---
title: Monitoring Pulp with Prometheus and Grafana
---
# Monitoring Pulp with Prometheus and Grafana
slides: https://hackmd.io/p/iyWguPV7S-2eJHUZNRWGvg
---
## Disclaimer
My only experience with this is spending about a week researching and experimenting with it, spread out across a month or two. I'm not an expert.
---
## Problem statement: My infrastructure is a black box
I have X applications running on Y hardware resources, handling (or not?) a load that changes constantly.
* Disks fill up
* Servers and services go down
* Traffic goes up
* Available memory goes down
---
## Question:
How can I monitor for, predict and prevent problems? When problems occur, how do I pinpoint and address them?
Answer: Collect data about my applications and infrastructure
New question: ...Now what?
---
Collecting data is not the *goal*, it's a precondition.
The goal is to *understand* what is happening on the infrastructure running my:
* website
* internal IT services
* popular streaming service
* stock exchange
* ...etc
---
## What is Grafana?
An open source tool for monitoring, analyzing and visualizing infrastructure metrics in real time.
Widely used by thousands of organizations including Wikipedia, Paypal, Verizon.

# TASK TO COMPLETE
Using the slides on monitoring Pulp above, please answer these questions, numbering the answers to match.
1. How much time did the author spend researching and experimenting, and over what period was it spread?
2. What is collecting data said to be, if it is not the goal?
3. Which three organizations are named as users of Grafana?

# PROVIDED DATA

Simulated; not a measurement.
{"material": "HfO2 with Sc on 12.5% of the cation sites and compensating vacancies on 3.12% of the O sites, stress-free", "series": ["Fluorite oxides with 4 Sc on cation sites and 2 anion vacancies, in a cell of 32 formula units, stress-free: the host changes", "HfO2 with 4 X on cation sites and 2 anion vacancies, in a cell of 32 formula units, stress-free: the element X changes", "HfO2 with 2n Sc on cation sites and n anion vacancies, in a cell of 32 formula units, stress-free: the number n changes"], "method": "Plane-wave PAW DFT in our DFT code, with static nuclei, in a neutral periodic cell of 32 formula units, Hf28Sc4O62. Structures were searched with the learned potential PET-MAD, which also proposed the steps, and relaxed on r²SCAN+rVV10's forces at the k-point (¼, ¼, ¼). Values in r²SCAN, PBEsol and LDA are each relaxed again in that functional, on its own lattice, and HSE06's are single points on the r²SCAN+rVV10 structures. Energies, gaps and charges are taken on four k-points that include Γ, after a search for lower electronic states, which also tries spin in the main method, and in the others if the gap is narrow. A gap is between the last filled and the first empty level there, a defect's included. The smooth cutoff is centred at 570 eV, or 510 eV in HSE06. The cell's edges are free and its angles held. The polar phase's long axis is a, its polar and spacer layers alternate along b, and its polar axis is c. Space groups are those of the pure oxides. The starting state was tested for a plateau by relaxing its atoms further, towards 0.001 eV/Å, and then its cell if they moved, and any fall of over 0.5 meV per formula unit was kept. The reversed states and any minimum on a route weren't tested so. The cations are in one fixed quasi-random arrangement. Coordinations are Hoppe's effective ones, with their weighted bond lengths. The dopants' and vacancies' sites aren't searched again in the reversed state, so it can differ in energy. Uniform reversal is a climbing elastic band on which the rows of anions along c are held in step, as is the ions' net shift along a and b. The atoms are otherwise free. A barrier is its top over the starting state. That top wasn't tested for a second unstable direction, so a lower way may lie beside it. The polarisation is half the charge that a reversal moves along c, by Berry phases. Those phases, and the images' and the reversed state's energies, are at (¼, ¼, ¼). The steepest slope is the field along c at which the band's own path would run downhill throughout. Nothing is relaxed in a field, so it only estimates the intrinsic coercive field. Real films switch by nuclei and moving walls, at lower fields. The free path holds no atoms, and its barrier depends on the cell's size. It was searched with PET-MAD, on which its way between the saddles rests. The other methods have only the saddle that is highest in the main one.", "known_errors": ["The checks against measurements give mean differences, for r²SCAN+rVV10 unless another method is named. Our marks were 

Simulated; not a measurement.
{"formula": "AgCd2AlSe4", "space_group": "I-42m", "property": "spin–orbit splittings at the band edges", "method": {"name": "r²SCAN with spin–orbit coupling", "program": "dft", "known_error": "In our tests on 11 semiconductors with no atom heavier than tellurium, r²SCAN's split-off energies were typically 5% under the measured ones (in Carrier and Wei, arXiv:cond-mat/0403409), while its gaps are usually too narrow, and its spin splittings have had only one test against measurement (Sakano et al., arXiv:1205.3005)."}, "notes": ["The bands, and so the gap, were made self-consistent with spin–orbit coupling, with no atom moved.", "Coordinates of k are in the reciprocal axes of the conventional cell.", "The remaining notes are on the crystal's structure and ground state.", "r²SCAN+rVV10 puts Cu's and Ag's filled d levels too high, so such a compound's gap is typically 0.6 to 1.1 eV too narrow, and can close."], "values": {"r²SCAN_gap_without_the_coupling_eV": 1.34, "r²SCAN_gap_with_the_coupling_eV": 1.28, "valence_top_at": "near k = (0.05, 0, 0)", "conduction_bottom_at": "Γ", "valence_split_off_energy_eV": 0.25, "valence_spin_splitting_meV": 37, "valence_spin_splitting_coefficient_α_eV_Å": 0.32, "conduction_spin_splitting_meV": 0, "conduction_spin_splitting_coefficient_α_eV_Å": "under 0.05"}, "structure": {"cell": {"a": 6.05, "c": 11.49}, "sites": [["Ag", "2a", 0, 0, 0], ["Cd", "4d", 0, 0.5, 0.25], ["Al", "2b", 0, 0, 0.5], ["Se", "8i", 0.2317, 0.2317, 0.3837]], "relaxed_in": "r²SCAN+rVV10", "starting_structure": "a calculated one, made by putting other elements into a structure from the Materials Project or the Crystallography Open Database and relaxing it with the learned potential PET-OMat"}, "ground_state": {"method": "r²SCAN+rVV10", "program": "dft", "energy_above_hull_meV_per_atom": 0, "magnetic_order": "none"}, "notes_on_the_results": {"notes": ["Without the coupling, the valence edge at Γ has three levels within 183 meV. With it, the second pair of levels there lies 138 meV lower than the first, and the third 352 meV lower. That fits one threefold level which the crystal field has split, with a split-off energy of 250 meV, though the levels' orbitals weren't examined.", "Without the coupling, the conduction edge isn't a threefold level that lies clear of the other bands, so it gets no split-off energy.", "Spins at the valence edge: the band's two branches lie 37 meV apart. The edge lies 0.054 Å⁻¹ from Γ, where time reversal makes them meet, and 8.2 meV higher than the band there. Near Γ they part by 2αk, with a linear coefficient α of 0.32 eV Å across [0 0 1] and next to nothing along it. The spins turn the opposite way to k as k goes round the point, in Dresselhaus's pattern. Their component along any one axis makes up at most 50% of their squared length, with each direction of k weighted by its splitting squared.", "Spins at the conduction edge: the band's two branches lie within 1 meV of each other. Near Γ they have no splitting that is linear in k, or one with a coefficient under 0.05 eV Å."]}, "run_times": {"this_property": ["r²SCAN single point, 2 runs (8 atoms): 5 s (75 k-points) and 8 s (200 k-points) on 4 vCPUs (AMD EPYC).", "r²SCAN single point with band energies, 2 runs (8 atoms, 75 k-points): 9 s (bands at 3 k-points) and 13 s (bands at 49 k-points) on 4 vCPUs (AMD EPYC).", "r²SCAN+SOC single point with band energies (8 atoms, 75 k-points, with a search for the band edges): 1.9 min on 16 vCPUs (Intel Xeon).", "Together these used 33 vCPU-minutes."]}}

# OUTPUT
1. About a week, spread out across a month or two.
2. A precondition.
3. Wikipedia, Paypal and Verizon.